Willert Software Tools GmbH has gone through great effort to adapt the code in the RXF to make it MISRA C++ 2008 compliant. If your application must be MISRA compliant, you must set up your own MISRA compliance process, which can be based on our product, your model and project specific MISRA documents and procedures. This should at least include:
  1. A compliance matrix, which shows how compliance has been enforced. 
  2. All of the code in the product is compliant with the MISRA rules or is subject to documented deviations. 
  3. A list of all instances of rules not being followed is maintained, and for each instance there is an appropriately signed-off deviation.
  4. The following issues have been addressed in the development team: 
    1. Training 
    2. Style guide 
    3. Compiler selection and validation 
    4. Checking tool validation 
    5. Metrics 
    6. Test coverage

In the sources of the RXF, excluding those of the Container Classes, you will find code comments, which refer to MISRA rules. These MISRA suppression comments use macros to be able to support different tools for MISRA compliancy checking. Some tools can be adapted to recognize these macros as specific rule suppression comments while for other tools such as PC-lint the macros need to be replaced by tool specific suppressions first.

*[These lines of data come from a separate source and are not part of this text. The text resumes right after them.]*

Relaxed structures from a DFT study of these cases:
- an O vacancy with added 2 H near the interface of amorphous HfO2 on amorphous InGa3Zn2O8
- an O vacancy near the interface of amorphous HfO2 on amorphous InGa3Zn2O8

They can include metastable forms and reference structures, such as a clean host or a free molecule. Learned potentials proposed many of the starting structures, and made any amorphous part.

A periodic cell (Ga30H2Hf40In10O159Zn20, charge +1, net moment 1 μB), relaxed in HSE06:
261
Lattice="11 0 0 0 11 0 0 0 25.96" pbc="T T T"
O 6.187 8.425 0.005
Ga 0.796 4.891 0.134
O 0.587 1.362 0.359
Ga 1.755 9.371 0.513
O 4.227 0.026 0.669
Zn 4.684 1.939 0.805
O 4.426 5.802 0.77
O 0.402 8.146 0.842
O 10.195 5.874 0.929
O 3.383 8.506 0.955
In 9.725 2.439 1.087
O 7.625 9.998 1.262
O 1.74 5.593 1.629
Zn 7.252 0.862 1.713
O 7.104 5.819 1.658
Zn 7 7.995 1.75
In 9.697 9.827 1.754
O 1.066 10.422 1.887
Ga 1.406 1.315 2.081
O 3.124 2.127 2.102
Zn 5.603 4.627 2.105
Ga 4.481 9.841 2.085
Ga 0.418 6.817 2.24
O 6.031 2.597 2.282
O 0.549 3.068 2.325
O 8.921 7.799 2.31
O 9.29 0.859 2.479
Zn 2.482 3.943 2.538
Ga 8.787 5.697 2.5
In 3.396 6.827 2.522
O 8.972 3.776 2.672
O 5.182 8.134 2.889
O 5.707 0.054 3.046
O 1.604 7.891 3.17
O 4.092 4.901 3.355
Zn 4.579 1.726 3.466
O 3.21 10.136 3.475
O 10.5 5.866 3.562
Ga 1.293 9.678 3.633
Zn 7.577 2.881 3.714
Ga 10.841 4.057 3.734
O 10.33 9.605 3.876
O 1.1 0.805 4.003
O 8.004 6.141 4.233
H 3.649 9.911 4.315
In 10.014 0.735 4.534
O 1.786 4.098 4.548
In 9.064 7.935 4.469
Ga 6.716 10.767 4.549
Ga 5.592 8.031 4.713
O 7.188 9.012 4.678
O 3.168 6.757 4.887
O 7.959 1.121 4.958
O 6.426 3.717 4.973
O 10.288 2.908 5.054
Ga 3.377 4.983 5.146
O 3.854 1.946 5.192
In 1.855 2.172 5.4
Ga 7.093 5.286 5.548
O 1.535 9.359 5.64
O 4.28 9.023 5.728
O 5.809 6.606 5.811
H 1.853 10.188 6.021
O 5.923 0.297 6.114
Ga 2.756 7.954 6.129
Zn 5.12 2.935 6.239
O 9.726 7.75 6.413
O 10.416 0.142 6.498
O 3.967 4.475 6.828
Zn 10.805 9.254 6.831
Ga 7.526 1.119 6.884
Ga 10.351 3.338 6.85
O 8.013 5.037 7.133
Ga 4.733 10.3 7.071
O 0.995 2.538 7.222
O 10.59 5.068 7.347
O 9.06 2.258 7.647
O 6.358 2.376 7.613
Ga 9.178 6.453 7.627
Zn 5.791 7.357 7.553
O 2.069 7.502 7.742
O 5.893 9.229 7.97
O 8.133 10.806 8.103
Ga 9.924 0.404 8.313
Zn 0.944 5.913 8.334
O 7.623 7.322 8.433
In 7.728 3.624 8.728
O 0.097 9.864 8.658
Ga 4.175 4.737 8.764
Zn 1.738 2.602 8.911
O 4.564 6.66 8.915
Ga 7.551 9.178 8.868
Ga 3.238 10.704 8.957
O 3.743 2.91 9.139
O 10.271 6.817 9.233
Zn 5.45 1.896 9.261
O 5.993 4.609 9.526
Ga 2.885 7.437 9.477
O 2.413 5.471 9.586
O 1.985 0.745 9.779
O 3.522 9.122 9.928
Ga 10.768 8.647 9.995
O 9.908 1.028 10.102
O 4.605 0.452 10.228
O 7.107 2.09 10.233
In 6.38 6.561 10.247
O 8.988 9.209 10.213
O 8.897 4.138 10.463
O 6.5 8.803 10.498
O 1.337 7.755 10.597
O 1.244 3.105 10.714
Ga 9.599 5.848 10.717
Ga 4.977 9.742 10.916
Zn 0.545 0.3 10.98
Ga 8.306 0.925 11.029
In 3.215 2.015 11.145
O 8.173 6.771 11.301
Ga 1.909 4.807 11.373
Zn 7.392 3.5 11.703
O 3.607 4.021 11.659
O 0.032 5.227 11.685
Ga 8.014 8.765 11.739
O 5.141 6.71 11.937
O 0.158 9.56 11.858
In 10.393 3.051 12.022
O 7.659 10.677 12.209
O 8.465 2.051 12.541
Ga 4.758 5.063 12.547
Ga 1.169 7.993 12.479
O 0.177 1.219 12.726
O 4.909 9.586 12.67
O 2.163 6.274 12.811
O 3 0.949 12.879
O 6.259 4.131 13.018
O 1.354 3.638 13.331
Zn 5.832 7.986 13.322
O 10.667 7.331 13.402
O 7.718 8.257 13.445
Zn 10.467 10.437 13.431
Zn 3.482 10.185 13.68
O 9.773 4.127 13.812
Hf 0.311 5.444 13.856
O 2.193 8.6 14.006
Hf 7.455 0.742 14.104
Hf 1.673 1.863 14.098
O 4.315 5.218 14.385
Zn 9.019 7.419 14.578
O 5.789 1.993 14.726
Hf 3.207 6.899 14.719
O 9.011 10.67 14.705
O 4.954 7.886 15.028
O 0.608 10.784 15.036
Hf 5.735 3.978 15.068
O 8.52 2.098 15.348
O 6.18 10.587 15.327
O 1.695 5.648 15.367
O 3.121 2.438 15.486
O 7.336 5.013 15.607
O 10.102 5.911 15.594
O 3.304 10.58 15.558
O 0.491 2.167 15.738
Hf 9.142 4.058 15.796
Hf 10.009 0.84 16.092
Hf 4.652 0.952 16.122
O 7.978 7.845 16.188
Hf 1.585 9.437 16.179
Hf 6.2 8.828 16.469
O 2.722 7.672 16.599
O 0.006 8.077 16.697
O 10.97 4.087 17.044
Hf 1.869 2.981 17.13
O 5.424 3.963 17.067
Hf 0.679 6.163 17.064
O 10.155 10.362 17.478
O 5.972 1.206 17.625
O 5.508 7.168 17.603
O 8.47 4.262 17.729
Hf 9.156 8.477 17.746
Hf 6.868 5.59 17.823
O 9.564 1.814 17.867
O 3.523 1.857 17.875
O 4.958 9.701 17.933
O 7.517 9.678 17.918
O 2.162 10.064 17.912
O 2.177 4.822 18.003
Hf 3.697 8.064 18.442
O 1.093 1.78 18.542
O 8.255 6.831 18.704
Hf 5.28 2.824 18.808
Hf 10.079 3.634 18.897
O 10.764 5.758 18.908
O 1.672 7.513 18.999
Hf 10.066 0.396 19.239
Hf 6.406 10.926 19.21
Hf 2.677 0.502 19.303
O 6.148 4.709 19.47
O 3.835 6.408 19.649
O 10.14 8.441 19.552
O 6.912 2.082 19.805
Hf 1.776 5.619 19.911
O 4.624 0.939 19.989
O 3.272 9.4 20.097
O 8.351 10.808 20.107
O 0.779 10.785 20.162
O 0.746 3.891 20.319
O 8.902 4.517 20.303
O 9.903 2.058 20.42
O 4.183 3.449 20.429
Hf 9.451 6.514 20.449
Hf 0.975 8.776 20.496
O 6.122 9.762 20.921
O 2.365 1.585 21.127
Hf 7.537 3.325 21.239
Hf 4.706 5.333 21.186
O 0.392 6.802 21.269
O 8.05 7.712 21.333
Hf 0.567 2.274 21.505
O 2.641 5.63 21.747
Hf 8.075 9.659 21.795
Hf 4.364 9.063 21.867
O 10.234 9.512 21.931
Hf 4.197 2.016 21.985
O 6.592 4.946 22.012
O 5.257 7.2 21.991
O 2.253 8.467 22.149
O 6.192 2.182 22.499
O 9.09 5.768 22.518
O 4.222 10.981 22.535
O 8.665 2.813 22.867
O 4.183 3.976 22.893
Hf 7.181 6.728 22.942
O 0.475 3.475 23.102
Hf 1.588 6.803 23.058
O 0.403 0.957 23.227
O 7.062 8.777 23.43
O 8.617 10.784 23.494
Hf 10.624 10.18 23.728
Hf 9.659 4.34 23.779
O 3.15 1.732 24.048
O 0.292 8.238 23.975
O 4.211 8.929 24.022
Hf 7.092 2.256 24.37
O 3.032 6.376 24.417
O 0.236 5.819 24.483
O 5.701 6.001 24.468
Hf 3.885 10.862 24.544
O 6.043 0.367 24.72
Hf 1.245 2.203 24.652
Hf 4.085 4.528 24.75
O 8.335 6.803 24.762
O 7.996 4.024 24.933
O 1.885 10.317 24.931
Hf 7.422 9.944 25.097
O 5.424 3.095 25.39
Hf 10.118 7.384 25.368
Hf 4.544 7.471 25.392
O 10.618 3.52 25.503
O 2.279 3.858 25.473
O 9.541 9.46 25.483
Zn 7.164 5.532 25.748
O 8.152 1.446 25.941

Please contact our sales department at +49 5722 9678 60 for any questions or inquiries for acquiring our MISRA specific documents and procedures.

MISRA Settings / Profiles

The RXF profile implies MISRA improvement properties, which are automatically used when the RXF is used. The details of the overridden MISRA-related properties can be reviewed via the file "RXF\Profiles\Rhapsody\Properties\MISRA.prp".

In addition our RXFStereotypesCpp profile offers stereotypes that can be used in the user model to make e.g. an operation suppress some MISRA rule(s) in their body or specification, set up via tags.